U.S. and Iran hold Qatar talks after ceasefire strains
Fresh strikes put Doha talks on a knife-edge as Washington and Tehran disagreed over whether a direct meeting had even been set.

American and Iranian officials were in Doha under pressure from fresh missile fire and strikes that threatened to unravel a fragile ceasefire and the wider peace track. President Donald Trump said the United States would meet Iran in Qatar on Tuesday, June 30, but Iranian Foreign Ministry spokesman Esmaeil Baghaei said no meeting had been scheduled at any level.
Qatar’s role as mediator again put Doha at the center of the crisis. The talks followed high-level negotiations in Switzerland on June 21, where mediators from Qatar and Pakistan said the United States and Iran had agreed to a roadmap for a final deal within 60 days and established a communication line to avoid incidents in the Strait of Hormuz.

The Washington side was expected to be led by special envoy Steve Witkoff, with White House press secretary Karoline Leavitt saying Jared Kushner would also represent the United States. Iranian President Masoud Pezeshkian said the interim arrangement would include the release of $6 billion in frozen Iranian assets held in Qatar, a concrete concession that underscored what Tehran wanted most out of the process.

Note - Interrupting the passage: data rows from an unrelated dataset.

DFT results

Mg5O6Zn (space group C2/m) ((001)-plane biaxial strain: -3%) was studied in PBE0, where its calculated smallest direct gap equals 6.428 eV.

Within DFT (LDA), anatase TiO₂ co-doped with 1 Nd on Ti and 1 F on O sites per 8 formula units (lowest-energy configuration found, zero stress) (remark: the same calculation in r2SCAN+rVV10 missed its lab check; the rutile cell is partly reconstructed; these methods wrongly put other TiO2 phases below rutile) is found to have a total energy with respect to the rutile phase of -81.7 meV per formula unit.

Within HSE06 on r2SCAN+rVV10 geometries, barium-doped TiO₂ anatase (1 Ba in place of titanium and 1 vacant oxygen site in 12 formula units) (lowest-energy configuration found, zero stress) (remark: the same calculation in r2SCAN+rVV10 missed its lab check; the rutile cell is probably only metastable; the rutile cell is partly reconstructed; the rutile cell can't hold a distortion that may lower it; the anatase cell is partly reconstructed; these methods wrongly put other TiO2 phases below rutile) is found to have a total energy with respect to the rutile phase of -199.7 meV per formula unit.

Mg/F co-substituted TiO₂ (α-PbO₂ type, 8 f.u., 1 Mg replacing Ti and 2 F replacing O) (lowest-energy configuration found, zero stress) was studied in DFT-PBEsol (remark: the same calculation in r2SCAN+rVV10 missed its lab check; these methods wrongly put other TiO2 phases below rutile; the α-PbO2-type cell's phonons weren't tested), where its total energy with respect to the rutile phase equals 2.5 meV per formula unit.

the α-PbO₂ phase of TiO₂ with 2 lutetium in place of titanium and 1 oxygen vacancy per 8 formula units (lowest-energy configuration found, zero stress) was studied in r2SCAN+rVV10 (remark: this method missed its lab check; the α-PbO2-type cell is probably only metastable; the α-PbO2-type cell is partly reconstructed; these methods wrongly put other TiO2 phases below rutile; the α-PbO2-type cell's phonons weren't tested), where its total energy with respect to the rutile phase equals -72.4 meV per formula unit.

The dispute over whether the meeting was actually on the calendar exposed the gap between public statements and the minimum trust required to keep the talks alive. Iranian and U.S. negotiating teams were due in Doha in the coming days, but the timing was thrown into doubt as weekend fire from both sides tested the ceasefire. The focus in Doha was less on Iran’s nuclear program than on de-escalation and maritime security in the Strait of Hormuz, a chokepoint that carries a major share of global oil trade.
Months of war and tit-for-tat attacks had already strained the arrangement, and the latest fighting raised the risk that the ceasefire would collapse before any final deal could take hold. For both sides, the immediate test was not a sweeping peace agreement but whether enough could be salvaged in Doha to keep the channel open, preserve the asset release, and prevent the Gulf from sliding back toward a broader regional conflict.